Ms. Kennedy: They are just in English. That is a good question. They do come with supports for English language learners, as well as different 504 and special ed adaptabilities, so that is another thing we have to look at is what is going to work best for those student populations.

KP: Is there an audio option?

Ms. Kennedy: Yes, most of them have that, because they are going to come with a digital version first, and then I think we will get the physical textbooks next. So on a digital version we have audio, yes.

KP: How do you decide which textbook to adopt?

Ms. Kennedy: Right now all the textbooks are at the high school and I put the textbooks in the English Planning Room up in 8219. I let all the English teachers know what was there and what to look for and things that make a good textbook to a bad textbook, especially with standards and different focuses and things of that sort. I asked the English teachers to let me and the other textbook committee teachers know how they felt about the book and then I am going to ask the textbook committee members to look through the books closely and tell me what they think, and then I take everybody’s opinion and put it in.

KP: Is there a committee who decides which textbook to adopt?

Ms. Kennedy: Yes, there is a committee. Each high school or school has a committee and we have a meeting with the head library textbook district person, liazon, and we are going to meet via Zoom at the end of the month and debate which textbook is going to be the best for us and the county, and kind of come to a consensus. We are kind of going to rate the books 1 to 4 so that way we will not get our way with option 1; we have a backup for Option 2.

KP: What types of English books do you use?

Ms. Kennedy: Normally I would use a textbook. What we have now has kind of like a workbook with short stories in it, so I use that. Sometimes, I find short stories that I like that works with the standards, but maybe not so much in the book or the textbook. So I find those Commonlets, that is a good source.

KP: I know. Sometimes the textbook stories are boring.

Ms. Kennedy: Yes, more interesting stories, more relatable stories for the students. Yes, that is definitely key—so it is more relatable to the student population rather than something that I read in high school. We do not want an outdated story. Every so often it is okay.

KP: Are they for the whole English department?

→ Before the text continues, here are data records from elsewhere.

Relaxed surfaces of TiLi2Ni5O8 (Immm)

Miller indices refer to the conventional cell with roughly a = 5.9 Å, b = 5.9 Å, c = 8.3 Å. A slab's termination, or an adsorbate's site, needn't be the most stable one. Unless it was free, the lattice is the bulk crystal's, which may come from another functional.

A (001) slab (6 Li, 15 Ni, 24 O and 3 Ti atoms, net moment 6 μB), relaxed in r2SCAN with the first 16 atoms held:
48
Lattice="5.8499 0 0 0 5.8783 0 0 0 25.1389" pbc="T T F"
O 0.007 2.939 11.528
O 2.932 2.939 11.499
O 0.007 0 11.633
O 2.931 0 11.604
Ni 1.469 1.47 11.566
Ni 4.394 1.47 11.566
Ni 1.469 4.409 11.566
Ni 4.394 4.409 11.566
Ti 0.009 0 13.64
Ni 2.934 0 13.64
O 1.402 1.394 13.64
O 4.465 1.394 13.64
Li 0.009 2.939 13.64
Li 2.934 2.939 13.64
O 1.402 4.484 13.64
O 4.465 4.484 13.64
O 2.923 0 7.36
O 5.849 0 7.396
O 0 2.939 7.433
Ni 1.44 1.414 7.471
Ni 4.406 1.412 7.468
O 2.925 2.939 7.5
Ni 1.44 4.464 7.471
Ni 4.406 4.466 7.468
Ti 2.928 2.939 9.449
Li 0.002 0 9.482
Li 2.928 0 9.501
O 1.533 1.544 9.503
O 4.327 1.545 9.5
Ni 0.004 2.939 9.486
O 1.533 4.334 9.503
O 4.327 4.334 9.5
O 0.011 0 15.657
O 2.936 0 15.673
Ni 1.465 1.462 15.727
Ni 4.406 1.462 15.724
O 2.936 2.939 15.693
Ni 1.465 4.416 15.727
Ni 4.406 4.416 15.724
O 0.008 2.939 15.75
Ti 2.94 2.939 17.595
Li 0.007 0 17.802
Li 2.936 0 17.768
O 1.558 1.586 17.789
O 4.323 1.587 17.788
Ni 0.018 2.939 17.776
O 1.558 4.292 17.789
O 4.323 4.292 17.788

A (010) slab (8 Li, 20 Ni, 32 O and 4 Ti atoms, net moment 8 μB), relaxed in r2SCAN:
64
Lattice="5.8783 0 0 0 8.2971 0 0 0 26.3998" pbc="T T F"
O 4.599 0.039 7.291
Ni 3.159 1.208 7.349
O 1.623 0.193 7.502
Ni 4.377 6.529 7.653
Ti 0.204 0.264 8.575
O 3.008 2.283 8.839
O 3.006 6.067 8.837
O 5.843 6.217 8.795
O 0.041 2.083 8.881
Ni 3.017 4.156 8.909
Li 0.05 4.107 9.134
Li 2.898 8.005 9.133
Ni 1.506 2.072 10.25
Ni 1.439 6.212 10.202
O 1.392 8.274 10.201
O 4.496 8.294 10.19
Ni 4.46 2.038 10.251
O 1.602 4.163 10.313
Ni 4.478 6.239 10.3
O 4.377 4.139 10.359
Li 2.994 0.006 11.714
O 2.963 2.156 11.732
O 2.954 6.142 11.731
Ni 0.012 8.288 11.682
O 0.045 2.034 11.754
Li 0.042 4.131 11.795
Ti 2.995 4.154 11.816
O 0.046 6.246 11.756
O 1.569 4.144 13.13
O 4.379 4.147 13.142
Ni 1.505 2.069 13.203
Ni 4.444 2.07 13.197
Ni 1.5 6.216 13.195
Ni 4.439 6.22 13.205
O 1.44 8.29 13.258
O 4.508 8.293 13.269
Li 2.981 0.008 14.605
O 2.984 2.105 14.646
O 2.985 6.19 14.644
Ti 0.056 8.282 14.583
O 0.024 1.984 14.667
Li 0.054 4.134 14.686
Ni 2.951 4.149 14.717
O 0.015 6.294 14.668
O 1.438 0.001 16.041
Ni 1.521 2.102 16.149
Ni 4.445 2.067 16.15
Ni 1.539 6.198 16.1
O 4.541 8.273 16.087
O 1.557 4.142 16.21
O 4.332 4.162 16.199
Ni 4.378 6.224 16.198
Li 2.989 0.032 17.266
Li 5.837 4.432 17.266
O 2.981 2.056 17.518
Ni 0.078 8.281 17.491
O 0.069 1.856 17.561
O 2.904 6.219 17.605
O 0.067 6.369 17.563
Ti 3.143 3.875 17.825
Ni 1.438 5.907 18.747
O 4.563 3.946 18.898
Ni 0.22 2.931 19.051
O 1.66 4.1 19.109

A (110) slab (6 Li, 15 Ni, 24 O and 3 Ti atoms, net moment 5.9 μB), relaxed in r2SCAN with the first 16 atoms held:
48
Lattice="5.8633 0 0 -0.0028 5.8677 0 0 0 25.1726" pbc="T T F"
Ti 0 0 11.501
Ni 2.932 0 11.501
O 1.393 1.394 11.497
O 4.444 1.419 11.501
Ni -0.001 2.934 11.501
Li 2.93 2.934 11.501
O 1.416 4.448 11.501
O 4.467 4.473 11.505
O 0.005 0.003 13.472
Li 1.473 1.473 13.574
Ni 4.405 1.473 13.574
O 5.843 2.966 13.575
Ni 1.472 4.407 13.574
Ni 4.404 4.407 13.574
O 2.964 5.847 13.573
O 2.942 2.943 13.676
O 4.254 4.268 7.231
O 4.291 1.528 7.332
O 1.551 1.556 7.288
O 1.516 4.297 7.331
Ni 5.827 2.923 7.368
Ni 2.911 5.841 7.368
Li 5.819 5.828 7.409
Ti 2.934 2.944 7.551
O 2.893 0.023 9.411
Ni 4.4 1.443 9.425
Ni 1.443 1.45 9.42
O 0.021 2.898 9.407
O 2.932 2.938 9.398
Ni 1.437 4.405 9.425
Li 4.41 4.424 9.492
O 5.855 5.862 9.471
O 4.362 1.523 15.629
O 1.552 1.552 15.633
O 4.336 4.339 15.628
O 1.524 4.362 15.629
Li 0.013 0.005 15.726
Ni 2.941 0.011 15.668
Ni 0.011 2.94 15.664
Ti 2.947 2.946 15.732
O 2.927 2.922 17.621
O 2.906 0.063 17.677
Ni 1.455 1.448 17.687
Ni 4.474 1.419 17.698
O 0.068 2.898 17.676
Ni 1.424 4.461 17.699
Li 4.488 4.487 17.739
O 0.069 0.054 17.77

A (103) slab (10 Li, 25 Ni, 40 O and 5 Ti atoms, net moment 10 μB), relaxed in r2SCAN with the first 28 atoms held:
80
Lattice="5.8499 0 0 -2.9206 9.7446 0 0 0 27.2127" pbc="T T F"
O 1.402 2.271 11.697
O 4.465 2.271 11.698
O 0.01 7.091 11.764
O 2.936 7.103 11.79
Li 0.009 0.873 12.355
Li 2.934 0.873 12.355
Ni -1.452 5.745 12.355
Ni 1.473 5.745 12.355
O 0.011 4.387 12.92
O 2.937 4.399 12.946
O -1.518 9.219 13.012
O 1.545 9.22 13.013
Ni 1.473 3.086 13.606
Ni 4.398 3.086 13.606
Ni 0.013 7.958 13.606
Ti 2.938 7.958 13.606
O -1.518 6.696 14.2
O 1.545 6.697 14.2
O 0.01 1.772 14.267
O 2.936 1.784 14.293
Ni 1.473 0.426 14.858
Ni 4.398 0.426 14.858
Li 0.013 5.298 14.858
Li 2.938 5.298 14.858
O 0.016 8.825 15.449
O 2.94 8.812 15.422
O 1.545 3.901 15.516
O 4.331 3.9 15.515
Li 2.878 1.558 7.556
Ni -1.439 6.305 7.682
O -0.07 5.101 7.939
O 1.599 0.266 8.041
O 4.282 0.338 8.03
O 2.998 5.138 7.97
Ni 1.466 4.161 8.583
Ni 2.927 8.921 8.575
Ni 4.382 3.955 8.679
Ti 0.087 8.969 8.795
O -1.413 7.605 9.056
O 2.904 2.648 9.193
O 1.402 7.641 9.215
O 0.029 2.705 9.318
Li 2.753 6.213 9.707
Ni 1.445 1.335 9.824
Ni 4.429 1.344 9.836
Li 0.07 6.191 9.815
O -2.899 9.706 10.433
O 1.414 4.81 10.515
O 0.001 9.735 10.518
O -1.382 4.788 10.551
Ti 0.009 3.52 11.086
Ni 2.924 3.532 11.093
Ni -1.469 8.383 11.102
Ni 1.485 8.4 11.117
Ni 0.003 2.627 16.1
Ti 2.94 2.649 16.133
Ni -1.453 7.535 16.12
Ni 1.481 7.511 16.101
O 1.567 1.392 16.671
O 4.323 1.357 16.701
O 0.007 6.172 16.73
O 2.951 6.216 16.765
Ni -1.435 4.835 17.372
Ni 1.476 4.824 17.358
Li 0.073 9.68 17.354
Li 2.743 9.705 17.504
O -0.014 3.485 17.912
O 2.961 3.527 17.958
O 1.363 8.255 18.01
O -1.346 8.322 18.133
Ni 1.427 2.242 18.545
Ti 0.097 6.845 18.504
Ni 4.432 2.028 18.628
Ni 2.933 7.119 18.573
O 0.087 0.977 19.188
O 1.484 5.827 19.179
O -1.408 5.917 19.167
O 2.867 1.184 19.356
Ni -1.347 9.637 19.504
Li 3.009 4.744 19.592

Ms. Kennedy: Yes! We’re looking at all four levels—ninth through twelfth books. There are quite a few, more than I thought there would be when I went to pick them up. We’re looking at all levels for the English department, so all levels of the textbooks.

KP: So it’s not just the ninth grade in your class, not just the tenth grade in your class, it’s all ninth, tenth, eleventh, and twelfth grade. And just in Sarasota County, not in the whole state of Florida?

Ms. Kennedy: Not in the whole state of Florida. I do not think the state can afford that. It is kind of just each district can adapt what they like as long as it goes with the standards.

KP: When do you decide what book to adopt?

Ms. Kennedy: We are having the final, all the committees are gathering January 28th to debate which textbook is going to be the best for us and the next day or the next week I think, they are going to adopt the textbook that we suggest hopefully.

KP: Do you have to pay for these textbooks?

Ms. Kennedy: No, luckily it is public school. They are free. Based on what the state as well as what the district pays.

KP: What do you do with the old textbooks when you are done with them?

Ms. Kennedy: The old textbooks are returned to the district and then I hope they recycle.

KP: I think it would be cool to give the textbooks to the students, but I did not know if that is what you did or if you just kept them because they were the old textbooks.

Ms. Kennedy: That is a good question. Probably one or two as a reference.

KP: Is the Textbook Adoption Program TAP as an acronym?

Ms. Kennedy: I mean, we can adopt that acronym. I do not see anything wrong with that. We just call ourselves textbook committees. We can say TAP for sure.

KP: We can adopt the adoption acronym!

Ms. Kennedy, Mrs. Uecker: Yep! There you go!